Researchers from the XPANCEO Emerging Technologies Research Center, in collaboration with Nobel Laureate Prof. Konstantin Novoselov, have discovered that the crystalline van der Waals semiconductor arsenic trisulfide (As2S3) exhibits a remarkably strong photorefractive effect. This means low-intensity ultraviolet light can permanently alter its refractive index - by up to Δn ≈ 0.3, a change that surpasses those in classic materials like BaTiO3 or LiNbO3 - without needing expensive cleanrooms or fancy femtosecond lasers.
This property allows optical functions to be directly 'written' into the material, a handy trick for creating the tiny structures in telecom systems, compact optical components for sensors, and hologram-like features for security. The effect is so potent at the nanoscale that it can create unique, hard-to-replicate 'optical fingerprints,' ideal for anti-counterfeiting.
To showcase this precision, the team used a standard laser to etch a microscopic portrait of Albert Einstein onto a thin piece of As2S3, with points spaced a mere 700 nanometers apart. They've even pushed the resolution to ~50,000 dots per inch (about 500 nanometers between points), producing patterns with strong optical contrast thanks to the light-induced changes.

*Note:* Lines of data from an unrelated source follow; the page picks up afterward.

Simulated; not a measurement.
{"formula": "Li2ZrO3", "space_group": "C2/c", "property": "relaxed structure and ground state", "method": {"name": "r²SCAN+D4", "program": "dft", "in_general": "The crystal is relaxed with density functional theory in a plane-wave PAW code, using r²SCAN+D4, with spin. That is r²SCAN, a meta-GGA functional, with the D4 correction for dispersion forces. DFT starts from a learned potential's guess (PET-MAD or PET-OMat) where that lies near the starting structure, and from the starting structure too where the guess goes far. A few collinear magnetic orders are tried wherever a moment survives, and the relaxation keeps the starting symmetry unless such an order lowers it. All this is at 0 K, for perfectly ordered crystals, without zero-point energy, spin–orbit coupling or a Hubbard U. D4 adds an attraction between pairs of atoms, whose strength goes by their elements, their numbers of neighbours and their estimated charges, and a term for triples. For many elements the pairs' strength can change abruptly with the number of neighbours, which put steps of up to 40 meV per atom in the energies of their measured crystals as we scaled the cells. Such steps turned up with Be, Na, Mg, K, Ca, Cr, Mn, Fe, Co, Ni, Rb, Sr, Tc, Ru, Pd, In, Sn, Cs, Ba, Eu, Re, Os, Tl and Pb, though seldom with some of them. Smaller ones, of up to about 7 meV per atom, also turned up with some of the other elements, most often Mo and W."}, "values": {"volume_Å3_per_atom": 10.03, "density_g_per_cm3": 4.22, "formation_energy_eV_per_atom": -2.996, "band_gap_eV": 4.47, "least_direct_gap_eV": 4.5, "magnetic_order": "none"}, "structure": {"cell": {"a": 5.345, "b": 9.021, "c": 5.38, "beta": 111.82}, "sites": [["Li", "4e", 0, 0.2415, 0.25], ["Li", "4e", 0, 0.9251, 0.25], ["Zr", "4e", 0, 0.5915, 0.25], ["O", "4c", 0.25, 0.25, 0], ["O", "8f", 0.2318, 0.4241, 0.5118]], "relaxed_in": "r²SCAN+D4", "starting_structure": "a calculated one from the Materials Project", "before_relaxation": {"space_group": "C2/c", "cell": {"a": 5.349, "b": 9.029, "c": 5.385, "beta": 111.78}, "sites": [["Li", "4e", 0, 0.2403, 0.25], ["Li", "4e", 0, 0.9242, 0.25], ["Zr", "4e", 0, 0.5913, 0.25], ["O", "4c", 0.25, 0.25, 0], ["O", "8f", 0.2321, 0.4241, 0.5117]]}}, "notes_on_the_results": {"notes": ["Relaxed Li₂ZrO₃: space group C2/c, 12 atoms in the primitive cell, 10.03 Å³ per atom, 4.22 g/cm³", "Neighbours: Li1 has 6 O (2 at 2.14 and 4 at 2.22 Å) [LiO₆ octahedron, angles 84 to 95°]. Li2 has 6 O (2 at 2.05, 2 at 2.18 and 2 at 2.35 Å) [LiO₆ octahedron, uneven bonds, angles 86 to 97°]. Zr has 6 O (2 at 2.07, 2 at 2.09 and 2 at 2.12 Å) [ZrO₆ octahedron, angles 83 to 93°]. O1 has 2 Zr at 2.07 Å and 4 Li (2 at 2.18 and 2 at 2.22 Å). O2 has 4 Li at 2.05 to 2.35 Å and 2 Zr at 2.09 and 2.12 Å. The shortest Li–Li distance is 2.86 Å, Li–Zr 3.00 Å and Zr–Zr 3.16 Å.", "Formation energy: −2.996 eV per atom, from bcc Li (space group Im-3m), ω-Zr (space group P6/mmm; r²SCAN+D4 puts this form 13 meV per atom lower than hcp Zr) and O₂ molecules.", "Magnetism: no moments survive from a start with parallel spins.", "Band gap (r²SCAN+D4): 4.47 eV, indirect, from Γ to the zone-boundary point k = (0, 1, 0). The least direct gap is 4.50 eV, at the zone-boundary point k = (0, 1, 0). Here k is in the reciprocal axes of the conventional cell."]}, "run_times": {"this_calculation": ["r²SCAN+D4 single point, 2 runs (12 atoms): 6 s (84 k-points, spin-polarised) and 7 s (288 k-points) on 4 vCPUs (AMD EPYC).", "r²SCAN+D4 relaxation (12 atoms, 84 k-points, 7 steps): 11 s on 4 vCPUs (AMD EPYC).", "r²SCAN+D4 single point with band energies (12 atoms, 84 k-points, bands at 150 k-points): 7 s on 16 vCPUs (Intel Xeon).", "r²SCAN+D4 single point with band energies (12 atoms, 84 k-points, bands at 10 k-points): 4 s on 4 vCPUs (AMD EPYC).", "Together these used 3.7 vCPU-minutes."]}}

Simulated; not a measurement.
{"formula": "PbWO4", "space_group": "I4_1/a", "property": "the elastic constants, and the bulk, shear and Young's moduli", "method": {"name": "small strains, starting from the crystal as relaxed in rev-vdW-DF2", "program": "VASP 6.6.1", "run_in": "rev-vdW-DF2", "as_run": ["VASP strained the relaxed crystal, in rev-vdW-DF2."], "in_general": "The cell is strained slightly along each independent direction, its atoms are relaxed, and the elastic constants are read from the stresses, in the ground state's own method and magnetic order. The moduli are Hill's means for a dense polycrystal at 0 K. They say how a perfect crystal gives at first, and nothing of when it yields or breaks. Our DFT code, VASP or ABINIT gives the forces and stresses, and our own scripts fit the constants to them. Outside our DFT code they also relax the atoms, and they correct VASP's stress for its cutoff."}, "notes": ["VASP strained the relaxed crystal, in rev-vdW-DF2."], "values": {"bulk_modulus_in_GPa": 72, "shear_modulus_in_GPa": 26, "Young's_modulus_in_GPa": 70}, "structure": {"origin_choice": 2, "cell": {"a": 5.492, "c": 12.086}, "sites": [["Pb", "4a", 0, 0.25, 0.125], ["W", "4b", 0, 0.25, 0.625], ["O", "16f", 0.1424, 0.0172, 0.7075]], "relaxed_in": "rev-vdW-DF2", "starting_structure": "a measured one from the Crystallography Open Database"}, "notes_on_the_results": {"notes": ["Elastic constants in GPa (atoms relaxed under strains of about 1%, x along a and y in the plane of a and b): C₁₁ = 110, C₁₂ = 67.6, C₁₃ = 51.3, C₃₃ = 93.2, C₄₄ = 25.3, C₆₆ = 40.6, C₁₆ = −12.3.", "A polycrystal, by Hill's mean: bulk modulus 71.9 GPa, shear modulus 26.2 GPa, Young's modulus 70.1 GPa, Poisson's ratio 0.34."]}, "run_times": {"this_calculation": ["The learned potential PET-OMat, finite-difference Hessian to precondition DFT's relaxation, 5 runs (12 atoms): 10 to 11 s each on 4 vCPUs (AMD EPYC), summing to 53 s.", "VASP, rev-vdW-DF2 relaxation in a fixed cell for the elastic constants, 5 runs (12 atoms, 128 k-points): from 2.3 min (2 steps) to 15 min (6 steps) on 16 vCPUs (AMD EPYC), summing to 43 min.", "Together these used 12 vCPU-hours."]}}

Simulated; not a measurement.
{"formula": "ZrNiRhGa", "space_group": "I-4m2", "property": "orbital make-up of the electronic states", "method": {"name": "r²SCAN, with Löwdin's projections of the states", "program": "our DFT code", "known_error": "In our tests on 61 crystals, our DFT code and VASP agreed within 0.05 eV on a centre and 1 point on a share nine times in ten, but another choice of orbitals often changes a share by 10 to 60% of itself, and typically moves a centre by 0.1 eV, or by 0.3 for an early metal's d and 0.7 for a metal's p."}, "notes": ["Our DFT code projects the states on free atoms' orbitals, made orthogonal by Löwdin's method, and our own script averages over energy, so counts and shares are approximate.", "A shell's centre is the mean energy of the middle 80% of its filled states, over all its element's atoms, and its marks are the means around their 10% and 90% points. Its count includes its share of the bonds, so a formally empty shell has one too.", "Energies are from the Fermi level, and states are counted down to −12 eV, or −17 for Zr 4d, Ga 4s and Ga 4p. A shell may have gaps between its marks, so its centre is a mean and needn't be a level. Weight in a distant band can pull a mark far out, and the centre too.", "Densities of states are of both spins, and are converged to about 5%, except beside narrow peaks and in dips. Those at the Fermi level are averaged over about 0.1 eV, so beside a steep edge they take in its tail.", "The rest of the states lies in shells that aren't named, such as most elements' outer s, or in no orbital, as between the atoms. Most metals' empty p shells aren't projected on, so their neighbours' counts and shares take in part of that weight."], "structure": {"cell": {"a": 4.044, "c": 7.247}, "sites": [["Zr", "2a", 0, 0, 0], ["Ni", "2c", 0, 0.5, 0.25], ["Rh", "2d", 0, 0.5, 0.75], ["Ga", "2b", 0, 0, 0.5]], "relaxed_in": "r²SCAN", "starting_structure": "a calculated one from the Alexandria database"}, "values": {"filled_shells": {"Zr 4d": {"electrons_per_atom": 3.1, "centre_eV": -3.08, "lower_mark_eV": -6.1, "upper_mark_eV": -0.8}, "Ni 3d": {"electrons_per_atom": 8.8, "centre_eV": -2.25, "lower_mark_eV": -3.6, "upper_mark_eV": -1.4}, "Rh 4d": {"electrons_per_atom": 8.3, "centre_eV": -3.13, "lower_mark_eV": -4.7, "upper_mark_eV": -1.6}, "Ga 4s": {"electrons_per_atom": 1.2, "centre_eV": -7.46, "lower_mark_eV": -8.7, "upper_mark_eV": -2.7}, "Ga 4p": {"electrons_per_atom": 2.4, "centre_eV": -3.5, "lower_mark_eV": -5.6, "upper_mark_eV": -0.8}}, "states_at_the_fermi_level_per_eV_per_atom": 0.22, "mean_states_per_eV_per_atom_in_ranges_from_the_fermi_level": {"−1.5 to 0 eV": 0.47, "−0.3 to 0 eV": 0.37, "0 to 0.3 eV": 0.66, "0 to 1.5 eV": 0.5}, "shares_at_the_fermi_level_percent": {"Ni 3d": 27, "Zr 4d": 26, "Ga 4p": 21, "Rh 4d": 18, "the rest": 8}, "states_at_the_fermi_level_per_eV_per_atom_of_its_element": {"Zr 4d": 0.23, "Ni 3d": 0.24, "Rh 4d": 0.16, "Ga 4s": 0.004, "Ga 4p": 0.18}}, "ground_state": {"method": "r²SCAN", "program": "our DFT code", "energy_above_hull_meV_per_atom": 91, "magnetic_order": "none"}, "notes_on_the_results": {"notes": ["Within 1.5 eV of the Fermi level the density of states, per eV and atom and averaged over about 0.1 eV, is highest (1.76) at +0.30 eV. It stays above half of that from +0.18 to +0.42 eV. Within 1.5 eV of the Fermi level it is lowest (0.19) at +0.05 eV."]}, "run_times": {"this_property": ["Our DFT code, r²SCAN single point with density of states (4 atoms, 10×10×10 k-mesh, 19×19×19 k-mesh for the density of states): 67 s on 4 vCPUs (Intel Xeon)."]}}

Beyond just patterning, exposure to light makes As2S3 physically expand by up to 5%, enabling the direct formation of optical structures like microlenses and diffraction gratings on its surface. This is crucial for developing components like wide field-of-view waveguides for augmented reality glasses and smart contact lenses.
Valentyn Volkov, Founder and CTO at XPANCEO, noted that discovering such sensitive natural crystals provides the 'essential building blocks' for a new generation of light-driven technology, moving photonics forward from its electrical roots. The material's responsiveness also makes it promising for photonic circuits and nanoscale sensors, marking a significant step in manipulating light for next-gen tech.